Redemption. It’s so pretty.
Comments
10 responses to “Resident Evil 4 PC Looks So Much Better In HD”
Pretty sure the 3rd label is the wrong way around
That’s just it, it’s not. Putting hd diffuse textures in a game whilst not introducing more advanced shaders just makes a game that looks incredibly flat.
Yeahhh I’m kinda of getting that flat vibe a little here
Just crazy bump the shit out of that, and youre done!
I don’t see that much of a difference. I mean all they’re doing is swapping low-res textures with high-res ones… Is that tree even bump-mapped?
I’d rather play it on GameCube.
I like the Gamecube one the best. Controls work beautifully. Though HD PS3 version is pretty good too.
Grabbed it on Wii and found it really good. I was able to fully beat all the single stage mission things (whatever they were called) that I couldn’t on GCN.

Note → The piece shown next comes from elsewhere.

| formula | symmetry | functional | states at the Fermi level [per eV per atom] |
|---|---|---|---|
| Pd3Ga | P4/mbm, No. 127 | r²SCAN | 0.45 |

I really wouldn’t call the ‘HD textures’ much of a selling point. It’s almost a decade old game with assets designed around a console that’s now two generations old. There might be subtle differences here and there that make it look cleaner overall, but nothing to write an article on. The fact that the FPS cap has been raised from 30 to 60 (for the first time) is much more important and will always make a game look substantially smoother. The game will now also have proper widescreen support, not chunky black bars along the top and bottom of the screen. And although the Gamecube version was amazing back in it’s day, I’m sure that if you take everything from this newest edition and play it side by side against it’s 2005 release (even running on a HD TV with component cables), the differences should be fairly obvious. I know the original PC port should have been done this way to begin with, and I know all the upgrades don’t reinvent the game itself … but better is still better, and that’s exactly what this version is going to be.
Biggest waste of resources. It’s barely noticeable.